And as for parenting being UNpolitical, I don't think that could be further from the truth. You certainly pass your politics on. I know very few people who fall far from the tree on that. Or at least if they did, they roll back.

17 Jun 2004 | Arne Gleason said...

I have some objection to the nurture vs. strict analog on the grounds that there is obviously disagreement of what those terms mean (at least Im guessing thats the case from the previous posts)

For example:

Everyone I know that was raised under both nurturing parents has little sense of responsibility, has little respect for others.

Here, I think nurturing is being confused for something else. Nurturing does not mean unmitigated indulgence (in fact unmitigated indulgence would be counter to good nurturing as unmitigated consumption would be to good nutrition). On the other side, I sense strict is being interpreted as the absence of support coupled with the liberal application retributive punishment. I think strict applies more to a rigid of enforcement of policy (the policy could be do something I disagree with get a good beating but thats not explicit).

Im going to take a wild stab that Don would eagerly describe his childrens upbringing as strict, and Ill proceed with even wilder speculation that youd find a great deal of nurturing went on. Of course, you should find no contradiction because the terms are not incompatible.

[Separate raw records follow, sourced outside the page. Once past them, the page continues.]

hexagonal La2O3 [P-3m1], Mn on La's site, net spin 2 μB at charge +2 and 3 μB at charge +1 | HISS (remark: one charge is never the lowest (negative U); the carrier changes its orbital on the way; the host also self-traps holes; from an extrapolated curve; such barriers missed their lab check, and real ones can be far lower) | classical hole trapping barrier from configuration-coordinate potential energy curves, defect charge +1 before capture 0.00 eV
amorphous indium gallium zinc oxide with an atomic ratio of In:Ga:Zn = 1:1:2, H atom (neighbours Zn at 1.75 Å (which has 5 O); nearest O at 2.28 and 2.49 Å) with the most spin in its sphere at interstitial H (charge 0; as H on metal; nearest metals Zn at 1.7 Å, Zn at 2.3 Å, In at 2.7 Å, Ga at 2.7 Å and Zn at 3.0 Å) | r2SCAN (remark: a learned potential made the glass; this form is never the stable one in HSE06) | l = 0 component of the spin population in the atom's PAW augmentation sphere 0.259 electrons
HfZrO4 [Pc], N on O's site next to Si on Hf's site, polar orthorhombic phase, Hf and Zr in alternate (001) planes, charge -1, on the O site with 2 Hf at 2.12 to 2.24 Å and 2 Zr at 2.15 to 2.26 Å | r2SCAN | net atomic charge from Bader analysis for one Hf atom 3.0 Å from the center of the defect 2.63 e | avg. Bader charge (2 O sites, 3.2 Å from defect center) -1.28 e | net atomic charge from Bader analysis for one O atom 3.4 Å from the center of the defect -1.34 e | net atomic charge from Bader analysis for one Zr atom 3.6 Å from the center of the defect 2.65 e | avg. Bader charge (2 O sites, 3.7 Å from defect center) -1.33 e | net atomic charge from Bader analysis for one Zr atom 4.4 Å from the center of the defect 2.67 e
dried non-crystalline SiO$_2$ with strained, surface-exposed Si and free OH at an areal density of 1.4 nm⁻², C atom (bonded to 3 H and C) of intact adsorbed HexSH, surface coverage 0.69 nm⁻² | PBEsol ΔSCF on r2SCAN+rVV10 geometries (remark: its lab check passed, but had no case like this; one small patch, and a learned potential made the glass; the surface is metastable, as it has a lower form) | C 1s binding energy (referenced to the vacuum level of the adsorbate-free surface, calibrated to one measured line) 289.87 eV
gaseous NiCl2(thf), name: dichloro(tetrahydrofuran)nickel | ωB97M-V//ωB97X-D3(BJ) (remark: the singlet is spin-contaminated, so the true gap is probably about twice this) | singlet–triplet splitting ΔE$_{ST}$ (singlet minus triplet, no ZPE) 0.61 eV
gaseous Mo(CO)(NO), name: carbonyl(nitrosyl)molybdenum | binary-encounter-Bethe (BEB) theory on Hartree-Fock orbitals with an ωB97M-V threshold (remark: not checked against measurements; its ionization threshold is unsure; Hartree-Fock's electronic state may differ from DFT's; a ground state's spin is unsure) | 50 eV total electron ionisation (EI) cross-section 9.82 Å² | 70 eV total electron ionisation (EI) cross-section 10.6 Å² | 100 eV total electron ionisation (EI) cross-section 10.7 Å² | 200 eV total electron ionisation (EI) cross-section 8.94 Å² | 500 eV total electron ionisation (EI) cross-section 5.49 Å² | 1000 eV total electron ionisation (EI) cross-section 3.39 Å²
reaction 5 RhF6(g) + 13 SiH3CH3(g) → Rh5Si3(s) + 10 SiF3CH3(g) + 39/2 H2(g) + 3 CH3(g) | ωB97M(2) with measured sublimation enthalpies and rev-vdW-DF2's formation energy of the solid (remark: the same calculation in ωB97M-V missed its lab check) | ΔH_298K for the reaction -91.14 eV
tetragonal germanium(IV) oxide, substitutional arsenic impurity at the germanium site neighboring a vacancy on the oxygen sublattice, global-minimum configuration found for each charge state | r2SCAN (remark: not checked against measurements) | minimum principal component of the elastic dipole tensor, charge state +1, Fermi level at the valence band maximum (positive for expansion) -1.0 eV | intermediate principal value of the force dipole tensor (elastic dipole, positive for dilation of the crystal) in the +1 charge state, E$_F$ at the valence band top 3.3 eV | P$_1$ in the +1 charge state for E$_F$ = E$_v$ (elastic dipole principal values ordered P$_1$ ≥ P$_2$ ≥ P$_3$, positive for dilatation of the crystal) 13.6 eV
OH/H-terminated Ge(100)-(2×1) (one of each per dimer, all OH on the same side of the dimer row), band of the umbrella of CH3 bonded to N (6 modes per cell) at the reacting site after the step O-H* + Hf(NMe2)4 → O-Hf(NMe2)3* + HNMe2, simulation cell of 1.3 nm² | rev-vdW-DF2 (remark: not checked against measurements; the product may have lower forms) | IR intensity per cell from the dynamic dipole normal to the surface 2.1 km/mol
hydrogen interstitial close to the amorphous HfO$_2$/amorphous Al$_2$O$_3$ interface, host a-HfO$_2$, depth from interface 2: 2.3 Å, bonded neighbors: 1 O at q = +1, 2 Hf at q = -1 | HISS (remark: one site in one model; a metastable level in HSE06; the H stays a proton, with its electrons on the stack's own atoms; its depth differs with its charge; the same calculation in HSE06 missed its lab check) | (0/-1) charge transition level above the VBM of amorphous HfO$_2$ 3.07 eV
S at the coincidence interface of Ir(111) with two sheets of graphene, one solute atom per 0.83 nm², matched at 13:16 surface cells, rotated by 13.9°, graphene strained by -0.5% and -0.5% | r2SCAN+rVV10 (remark: not checked against measurements; an idealized interface, with no sites tried inside the graphene) | E$_{seg}$ at the most favorable segregation site, relative to a substitutional site in bulk Ir (negative if bound) -3.58 eV
gas-phase electron-impact dissociative ionization RhHCl$_2$ + e⁻ → RhHCl⁺ (rearranged) + Cl + 2e⁻ | r2SCAN-D4//ωB97X-D3(BJ) (remark: not checked against measurements; a ground state's spin is unsure) | thermochemical threshold at 0 K 11.70 eV
amorphous InGaZnO$_4$ with a low mass density of 5.24 g cm⁻³, Ga atom (neighbours O at 1.92, 1.93, 2.03 and 2.15 Å; H at 1.59 Å; nearest metal Zn at 2.95 Å; 1.59 Å from the defect) at an O vacancy holding two H (charge 0; as two H on metals; the missing O was bonded to 2 Ga and 1 Zn; nearest metals Ga at 1.9 Å, Zn at 2.1 Å, Ga at 2.2 Å, In at 3.4 Å and Ga at 3.7 Å) | LAK on r2SCAN geometries (remark: such values missed their lab check; a learned potential made the glass; the sign means little, as η is near 1) | ⁷¹Ga NMR quadrupolar coupling parameter C_Q 14.7 MHz | quadrupole asymmetry parameter η 0.94
wurtzite Al0.75Sc0.25N with Y on 16.7% of the cation sites, (0001) film at +2% biaxial strain, one quasi-random Al28Sc12Y8N48 cell, uniform polarization reversal through the layered hexagonal structure | r2SCAN+rVV10 | volume per cation at the transition state 23.05 Å^3 | c/a (TS) 1.333 | calculated E$_g$ (at the transition state) 1.68 eV
aqueous conversion of [TiCl(OH)4]⁻ (trigonal bipyramidal, singlet) to [TiOCl(OH)2]⁻ (tetrahedral, singlet), equation balanced using liquid H2O | ωB97M-V/SMD//B3LYP-D4 with no outer waters (remark: not checked against measurements) | standard Gibbs free energy change at 25 °C -1.9 kJ mol⁻¹
H at an O vacancy site in amorphous In Zn oxide with In and Zn in the atomic ratio 1:5, mean over 5 sampled sites with 4 Zn nearby | HSE06 (remark: a learned potential made the glass; not checked against measurements) | minimum one-step diffusion barrier for H hopping between metal neighbors in the +1 charge state 1.42 eV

17 Jun 2004 | Jason Wall said...

To concur with jENG, most, if not all extremes have fault. In Philipians 4:5, the Apostle Paul enjoined the church to, "Let your moderation be known unto all men. The Lord is at hand." Life is about balancing the needs of Love and Mercy with the demands of Truth and Consequence.

17 Jun 2004 | but that's just me said...

I totally disagree, bc. My parents never let on during my entire upbringing what political side they were on. They made a point of keeping their political views completely out of our household so that their children wouldn't be swayed by their beliefs. In fact, I'm almost 30 now and I still have no clue what side my parents are on. And that is how I raise my children.

Maybe in your world parenting is political, but it shouldn't be. It should be one of the areas in our lives where politics never rears its ugly head. And as a mother of two kids under five, I agree with the idea that parenting is a combination of nurturing and discipline, no matter what political party you vote for.

17 Jun 2004 | Don Schenck said...

Arne nailed it vis-a-vis our child-training techniques.

In short, an iron fist inside a velvet glove. Draw boundaries, but offer unconditional love and support and encouragement. No judgment when they fail -- we all fail.

17 Jun 2004 | One of several Steves said...

Excellent points, Arne. "Nurturing" seems to be being used as a synonym for indulgent in this discussion, and that's not my understanding of the world at all. A nurturing parent is one that still sets and enforces boundaries, not out of any sense of legalistic compliance but because children need them to thrive as children, let alone learn how to deal with the world as adults. They enforce their rules in a manner that tries to help the child understand why the rules are there and why they're important. It's not about permissiveness and indulgence at all.